Your answer must be every line of the data that holds the string "predicts".

§

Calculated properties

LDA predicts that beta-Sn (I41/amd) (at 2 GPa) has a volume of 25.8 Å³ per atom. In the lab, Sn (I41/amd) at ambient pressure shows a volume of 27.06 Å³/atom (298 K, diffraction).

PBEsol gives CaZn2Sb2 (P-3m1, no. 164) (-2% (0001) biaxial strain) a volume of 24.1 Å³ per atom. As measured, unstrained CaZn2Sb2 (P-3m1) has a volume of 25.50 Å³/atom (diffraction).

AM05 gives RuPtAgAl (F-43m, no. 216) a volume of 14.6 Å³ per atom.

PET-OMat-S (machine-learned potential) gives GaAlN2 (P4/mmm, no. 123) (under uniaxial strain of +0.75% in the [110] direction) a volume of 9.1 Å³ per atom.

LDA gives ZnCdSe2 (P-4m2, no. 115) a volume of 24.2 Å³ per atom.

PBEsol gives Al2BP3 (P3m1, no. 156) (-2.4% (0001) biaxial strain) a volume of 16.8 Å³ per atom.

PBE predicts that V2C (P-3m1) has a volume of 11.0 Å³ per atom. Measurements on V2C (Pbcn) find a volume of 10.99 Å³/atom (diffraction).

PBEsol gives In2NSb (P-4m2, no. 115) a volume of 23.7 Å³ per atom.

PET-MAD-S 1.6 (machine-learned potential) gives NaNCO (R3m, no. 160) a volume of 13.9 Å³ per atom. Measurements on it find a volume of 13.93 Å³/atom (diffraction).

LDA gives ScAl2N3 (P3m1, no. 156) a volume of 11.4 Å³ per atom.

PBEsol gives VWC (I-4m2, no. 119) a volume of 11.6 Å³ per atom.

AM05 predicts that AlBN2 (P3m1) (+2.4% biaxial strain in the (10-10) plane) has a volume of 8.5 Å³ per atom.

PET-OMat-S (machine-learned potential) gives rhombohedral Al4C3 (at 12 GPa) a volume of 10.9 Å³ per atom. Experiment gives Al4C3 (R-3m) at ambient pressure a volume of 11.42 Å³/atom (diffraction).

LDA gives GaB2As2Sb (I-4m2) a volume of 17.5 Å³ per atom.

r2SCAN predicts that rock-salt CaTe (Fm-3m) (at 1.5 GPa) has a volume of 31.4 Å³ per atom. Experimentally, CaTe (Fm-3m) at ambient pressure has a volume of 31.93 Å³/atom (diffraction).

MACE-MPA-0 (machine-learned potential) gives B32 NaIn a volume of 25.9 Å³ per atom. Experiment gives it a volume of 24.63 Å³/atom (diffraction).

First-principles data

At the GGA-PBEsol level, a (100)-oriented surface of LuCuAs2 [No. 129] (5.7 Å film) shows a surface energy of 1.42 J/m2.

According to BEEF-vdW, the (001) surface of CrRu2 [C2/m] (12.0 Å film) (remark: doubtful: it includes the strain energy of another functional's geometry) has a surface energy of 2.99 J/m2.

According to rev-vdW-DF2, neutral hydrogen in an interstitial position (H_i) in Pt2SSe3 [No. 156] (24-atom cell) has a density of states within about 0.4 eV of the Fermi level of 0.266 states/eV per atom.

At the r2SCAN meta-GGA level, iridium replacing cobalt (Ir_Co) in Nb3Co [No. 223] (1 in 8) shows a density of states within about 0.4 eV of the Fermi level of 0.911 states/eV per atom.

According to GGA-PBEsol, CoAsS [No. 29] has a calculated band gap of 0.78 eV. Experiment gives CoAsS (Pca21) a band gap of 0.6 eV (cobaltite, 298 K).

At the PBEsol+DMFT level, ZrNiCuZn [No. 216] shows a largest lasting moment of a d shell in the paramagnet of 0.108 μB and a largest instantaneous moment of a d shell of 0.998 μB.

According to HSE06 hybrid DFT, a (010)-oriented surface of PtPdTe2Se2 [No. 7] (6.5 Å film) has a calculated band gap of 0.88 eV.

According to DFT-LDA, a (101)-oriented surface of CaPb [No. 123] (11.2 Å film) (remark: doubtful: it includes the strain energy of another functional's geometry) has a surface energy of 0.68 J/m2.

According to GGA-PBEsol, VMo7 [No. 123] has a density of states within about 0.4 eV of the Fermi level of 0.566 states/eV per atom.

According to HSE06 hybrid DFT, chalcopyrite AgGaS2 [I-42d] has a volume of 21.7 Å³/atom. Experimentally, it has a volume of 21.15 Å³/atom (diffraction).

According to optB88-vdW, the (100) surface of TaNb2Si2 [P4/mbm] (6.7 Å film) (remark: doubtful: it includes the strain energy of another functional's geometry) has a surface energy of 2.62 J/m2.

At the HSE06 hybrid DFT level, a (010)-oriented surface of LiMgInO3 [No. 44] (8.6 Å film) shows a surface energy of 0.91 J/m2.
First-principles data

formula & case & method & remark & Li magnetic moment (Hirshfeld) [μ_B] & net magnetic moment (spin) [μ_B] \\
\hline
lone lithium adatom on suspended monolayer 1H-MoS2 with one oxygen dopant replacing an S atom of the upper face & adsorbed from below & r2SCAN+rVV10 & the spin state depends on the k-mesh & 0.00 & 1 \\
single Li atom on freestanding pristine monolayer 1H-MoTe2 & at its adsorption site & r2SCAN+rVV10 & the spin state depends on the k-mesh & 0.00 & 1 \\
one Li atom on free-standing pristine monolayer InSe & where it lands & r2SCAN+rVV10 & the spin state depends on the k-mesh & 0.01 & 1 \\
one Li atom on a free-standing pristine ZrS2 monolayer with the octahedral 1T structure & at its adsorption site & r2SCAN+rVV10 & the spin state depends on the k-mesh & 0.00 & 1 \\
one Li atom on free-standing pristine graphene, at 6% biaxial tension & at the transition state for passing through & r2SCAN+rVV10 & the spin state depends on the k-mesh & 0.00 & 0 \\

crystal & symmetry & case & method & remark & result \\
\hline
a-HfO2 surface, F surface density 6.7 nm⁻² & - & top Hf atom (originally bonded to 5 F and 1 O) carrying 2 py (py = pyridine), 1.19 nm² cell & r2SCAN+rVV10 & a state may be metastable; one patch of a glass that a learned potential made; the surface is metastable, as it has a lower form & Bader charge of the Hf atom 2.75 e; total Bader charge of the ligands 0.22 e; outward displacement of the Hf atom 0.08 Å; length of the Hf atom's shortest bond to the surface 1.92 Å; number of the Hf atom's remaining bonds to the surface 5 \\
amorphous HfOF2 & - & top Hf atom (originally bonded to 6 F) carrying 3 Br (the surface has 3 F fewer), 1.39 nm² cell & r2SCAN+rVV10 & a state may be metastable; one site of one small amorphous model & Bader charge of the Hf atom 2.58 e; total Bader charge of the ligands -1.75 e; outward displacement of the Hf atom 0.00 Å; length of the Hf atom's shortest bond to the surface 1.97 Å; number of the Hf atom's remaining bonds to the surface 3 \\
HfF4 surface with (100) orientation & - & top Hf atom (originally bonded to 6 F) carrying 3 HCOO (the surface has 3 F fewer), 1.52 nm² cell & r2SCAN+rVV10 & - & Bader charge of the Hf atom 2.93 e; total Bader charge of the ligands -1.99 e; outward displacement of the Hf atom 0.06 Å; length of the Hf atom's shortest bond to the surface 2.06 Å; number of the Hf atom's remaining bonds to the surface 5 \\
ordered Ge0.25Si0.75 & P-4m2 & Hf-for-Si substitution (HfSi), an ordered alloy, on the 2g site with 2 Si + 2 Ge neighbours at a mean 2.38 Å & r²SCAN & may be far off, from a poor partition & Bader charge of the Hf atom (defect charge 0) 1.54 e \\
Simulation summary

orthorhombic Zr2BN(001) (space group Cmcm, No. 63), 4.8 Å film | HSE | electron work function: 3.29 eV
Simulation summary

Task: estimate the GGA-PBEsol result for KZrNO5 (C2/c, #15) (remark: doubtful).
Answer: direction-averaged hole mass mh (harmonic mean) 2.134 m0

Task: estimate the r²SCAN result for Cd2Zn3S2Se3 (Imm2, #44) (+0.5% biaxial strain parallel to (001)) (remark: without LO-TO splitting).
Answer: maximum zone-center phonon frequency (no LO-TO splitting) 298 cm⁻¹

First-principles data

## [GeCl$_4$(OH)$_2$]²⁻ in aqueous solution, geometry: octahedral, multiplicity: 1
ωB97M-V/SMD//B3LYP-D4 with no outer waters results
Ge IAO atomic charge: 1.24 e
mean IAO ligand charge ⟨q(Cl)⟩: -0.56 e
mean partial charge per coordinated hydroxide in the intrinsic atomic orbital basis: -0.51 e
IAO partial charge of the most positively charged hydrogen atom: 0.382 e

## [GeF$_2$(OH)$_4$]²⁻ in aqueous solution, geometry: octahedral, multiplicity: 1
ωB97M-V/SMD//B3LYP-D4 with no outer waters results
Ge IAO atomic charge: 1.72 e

§

Solution to this task »
LDA predicts that beta-Sn (I41/amd) (at 2 GPa) has a volume of 25.8 Å³ per atom. In the lab, Sn (I41/amd) at ambient pressure shows a volume of 27.06 Å³/atom (298 K, diffraction).
PBE predicts that V2C (P-3m1) has a volume of 11.0 Å³ per atom. Measurements on V2C (Pbcn) find a volume of 10.99 Å³/atom (diffraction).
AM05 predicts that AlBN2 (P3m1) (+2.4% biaxial strain in the (10-10) plane) has a volume of 8.5 Å³ per atom.
r2SCAN predicts that rock-salt CaTe (Fm-3m) (at 1.5 GPa) has a volume of 31.4 Å³ per atom. Experimentally, CaTe (Fm-3m) at ambient pressure has a volume of 31.93 Å³/atom (diffraction).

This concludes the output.